_EXERCISE DESCRIPTION_
The lines to copy are those in the listing below that contain the word "separation".

_INFORMATION_
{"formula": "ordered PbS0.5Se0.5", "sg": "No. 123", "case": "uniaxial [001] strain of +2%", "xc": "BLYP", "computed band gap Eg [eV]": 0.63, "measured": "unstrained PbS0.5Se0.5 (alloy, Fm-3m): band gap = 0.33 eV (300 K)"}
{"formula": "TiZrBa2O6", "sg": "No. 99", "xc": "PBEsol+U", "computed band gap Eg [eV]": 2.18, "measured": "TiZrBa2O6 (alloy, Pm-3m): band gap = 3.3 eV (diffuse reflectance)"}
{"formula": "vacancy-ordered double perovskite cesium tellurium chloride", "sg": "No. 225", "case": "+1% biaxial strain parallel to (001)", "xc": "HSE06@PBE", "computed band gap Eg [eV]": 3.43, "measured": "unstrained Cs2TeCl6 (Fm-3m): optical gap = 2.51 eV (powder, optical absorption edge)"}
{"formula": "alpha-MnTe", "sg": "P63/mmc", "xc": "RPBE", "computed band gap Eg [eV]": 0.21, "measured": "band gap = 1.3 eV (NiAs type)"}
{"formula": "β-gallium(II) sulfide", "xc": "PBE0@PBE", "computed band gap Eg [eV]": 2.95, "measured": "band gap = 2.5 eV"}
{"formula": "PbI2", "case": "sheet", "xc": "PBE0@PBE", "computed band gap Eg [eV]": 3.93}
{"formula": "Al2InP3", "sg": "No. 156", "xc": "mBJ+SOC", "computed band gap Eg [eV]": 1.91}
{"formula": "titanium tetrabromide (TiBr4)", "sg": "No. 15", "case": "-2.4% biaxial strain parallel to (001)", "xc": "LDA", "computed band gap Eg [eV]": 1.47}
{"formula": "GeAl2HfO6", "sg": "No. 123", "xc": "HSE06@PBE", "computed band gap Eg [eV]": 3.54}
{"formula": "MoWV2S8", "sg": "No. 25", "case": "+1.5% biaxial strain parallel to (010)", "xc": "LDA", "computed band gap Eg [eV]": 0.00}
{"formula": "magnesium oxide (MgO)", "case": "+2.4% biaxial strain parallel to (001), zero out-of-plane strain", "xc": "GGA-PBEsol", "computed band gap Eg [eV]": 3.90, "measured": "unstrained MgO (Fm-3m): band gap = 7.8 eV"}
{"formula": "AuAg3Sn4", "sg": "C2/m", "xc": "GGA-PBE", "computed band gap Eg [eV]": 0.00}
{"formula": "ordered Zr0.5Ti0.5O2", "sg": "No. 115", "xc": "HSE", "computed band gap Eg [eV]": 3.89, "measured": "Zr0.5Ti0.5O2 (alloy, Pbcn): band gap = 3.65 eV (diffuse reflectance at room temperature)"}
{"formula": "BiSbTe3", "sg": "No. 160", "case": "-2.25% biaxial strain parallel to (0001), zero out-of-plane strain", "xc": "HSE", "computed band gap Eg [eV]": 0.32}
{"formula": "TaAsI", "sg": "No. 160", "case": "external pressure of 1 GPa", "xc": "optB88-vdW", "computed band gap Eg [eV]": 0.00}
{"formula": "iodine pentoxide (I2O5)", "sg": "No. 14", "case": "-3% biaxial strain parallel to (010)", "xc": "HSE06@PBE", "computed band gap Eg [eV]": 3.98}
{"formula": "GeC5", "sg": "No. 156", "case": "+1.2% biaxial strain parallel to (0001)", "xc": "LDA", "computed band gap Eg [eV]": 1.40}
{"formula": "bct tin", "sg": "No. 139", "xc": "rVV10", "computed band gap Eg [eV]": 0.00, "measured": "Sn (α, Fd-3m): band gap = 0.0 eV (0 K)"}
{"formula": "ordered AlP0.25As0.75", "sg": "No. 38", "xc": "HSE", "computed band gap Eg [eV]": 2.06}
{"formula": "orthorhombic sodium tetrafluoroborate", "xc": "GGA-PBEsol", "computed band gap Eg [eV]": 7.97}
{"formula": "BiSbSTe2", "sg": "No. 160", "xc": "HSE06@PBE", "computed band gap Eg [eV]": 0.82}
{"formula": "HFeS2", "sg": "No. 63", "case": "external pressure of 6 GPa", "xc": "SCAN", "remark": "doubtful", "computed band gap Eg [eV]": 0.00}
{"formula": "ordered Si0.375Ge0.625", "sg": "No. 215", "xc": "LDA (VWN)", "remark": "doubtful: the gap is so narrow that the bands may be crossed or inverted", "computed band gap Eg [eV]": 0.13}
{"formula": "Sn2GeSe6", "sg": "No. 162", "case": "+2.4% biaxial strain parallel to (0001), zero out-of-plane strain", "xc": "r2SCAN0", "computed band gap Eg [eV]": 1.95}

...

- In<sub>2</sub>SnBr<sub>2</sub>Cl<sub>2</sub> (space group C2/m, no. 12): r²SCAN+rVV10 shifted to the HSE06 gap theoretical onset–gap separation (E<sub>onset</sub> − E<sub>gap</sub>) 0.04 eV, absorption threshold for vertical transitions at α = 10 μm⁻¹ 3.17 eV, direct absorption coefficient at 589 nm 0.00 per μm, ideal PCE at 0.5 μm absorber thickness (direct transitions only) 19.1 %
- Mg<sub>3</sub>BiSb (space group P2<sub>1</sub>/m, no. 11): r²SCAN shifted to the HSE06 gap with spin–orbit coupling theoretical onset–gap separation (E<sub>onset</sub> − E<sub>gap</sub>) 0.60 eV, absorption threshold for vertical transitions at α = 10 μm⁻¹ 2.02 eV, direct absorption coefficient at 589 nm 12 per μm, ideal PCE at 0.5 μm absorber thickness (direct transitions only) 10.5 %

* * *

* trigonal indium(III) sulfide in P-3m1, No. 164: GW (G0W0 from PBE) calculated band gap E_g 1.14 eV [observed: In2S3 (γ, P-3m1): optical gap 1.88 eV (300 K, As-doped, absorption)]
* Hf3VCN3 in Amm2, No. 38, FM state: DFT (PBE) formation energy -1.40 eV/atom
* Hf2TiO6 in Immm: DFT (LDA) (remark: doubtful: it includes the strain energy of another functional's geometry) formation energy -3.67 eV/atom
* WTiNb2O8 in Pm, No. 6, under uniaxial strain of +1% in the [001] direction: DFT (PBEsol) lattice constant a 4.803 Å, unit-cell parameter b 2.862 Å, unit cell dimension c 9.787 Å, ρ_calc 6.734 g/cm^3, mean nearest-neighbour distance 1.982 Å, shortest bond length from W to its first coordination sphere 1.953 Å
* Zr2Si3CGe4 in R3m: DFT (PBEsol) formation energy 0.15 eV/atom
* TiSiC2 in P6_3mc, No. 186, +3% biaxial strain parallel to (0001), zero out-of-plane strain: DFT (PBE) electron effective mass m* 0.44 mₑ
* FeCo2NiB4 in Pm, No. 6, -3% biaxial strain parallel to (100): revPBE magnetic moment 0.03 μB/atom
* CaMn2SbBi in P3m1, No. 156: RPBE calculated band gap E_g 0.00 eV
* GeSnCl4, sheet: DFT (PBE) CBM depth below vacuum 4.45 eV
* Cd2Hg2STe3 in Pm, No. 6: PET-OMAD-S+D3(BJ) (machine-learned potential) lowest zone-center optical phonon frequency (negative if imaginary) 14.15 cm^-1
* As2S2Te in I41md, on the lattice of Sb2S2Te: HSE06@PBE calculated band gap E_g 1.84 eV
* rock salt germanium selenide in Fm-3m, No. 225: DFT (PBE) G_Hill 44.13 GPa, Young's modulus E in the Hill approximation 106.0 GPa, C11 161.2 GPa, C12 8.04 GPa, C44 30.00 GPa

_EXERCISE OUTPUT_
- In<sub>2</sub>SnBr<sub>2</sub>Cl<sub>2</sub> (space group C2/m, no. 12): r²SCAN+rVV10 shifted to the HSE06 gap theoretical onset–gap separation (E<sub>onset</sub> − E<sub>gap</sub>) 0.04 eV, absorption threshold for vertical transitions at α = 10 μm⁻¹ 3.17 eV, direct absorption coefficient at 589 nm 0.00 per μm, ideal PCE at 0.5 μm absorber thickness (direct transitions only) 19.1 %
- Mg<sub>3</sub>BiSb (space group P2<sub>1</sub>/m, no. 11): r²SCAN shifted to the HSE06 gap with spin–orbit coupling theoretical onset–gap separation (E<sub>onset</sub> − E<sub>gap</sub>) 0.60 eV, absorption threshold for vertical transitions at α = 10 μm⁻¹ 2.02 eV, direct absorption coefficient at 589 nm 12 per μm, ideal PCE at 0.5 μm absorber thickness (direct transitions only) 10.5 %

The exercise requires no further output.